Missouri Sen. Josh Hawley lost a Simon & Schuster book deal over his role in instigating Wednesday’s riotous raid at the U.S. Capitol. Hawley was photographed raising a fist in apparent solidarity to the mob gathering outside of the Capitol before hundreds turned into vandals as they stormed the hallowed halls.

A day later, Simon & Schuster posted a tweet announcing that it was canceling the June release of his book, The Tyranny of Big Tech, “after witnessing the disturbing, deadly insurrection that took place on Wednesday in Washington, D.C.”

The tweet read, “We did not come to this decision lightly. As a publisher, it will always be our mission to amplify a variety of voices and viewpoints; at the same time we take seriously our larger public responsibility as citizens, and cannot support Senator Hawley after his role in what became a dangerous threat to our democracy and freedom.”

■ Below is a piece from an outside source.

First-principles data

RhTeY (space group No. 216) by rSCAN -> volume per atom 23 Å³ per atom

Hawley went with an author reference in going after the book company and threatening legal action.

“This could not be more Orwellian,” Hawley shot back in a tweet. “Simon & Schuster is canceling my contract because I was representing my constituents, leading a debate on the Senate floor on voter integrity, which they have no decided to redefine as sedition. Let me be clear, this is not just a contract dispute. It’s a direct assault on the First Amendment. Only approved speech can now be published.”

The First Amendment is not what the Yale Law School graduate should be citing. It protects free speech from government, but can’t help him on a private publisher’s decision to use his writings.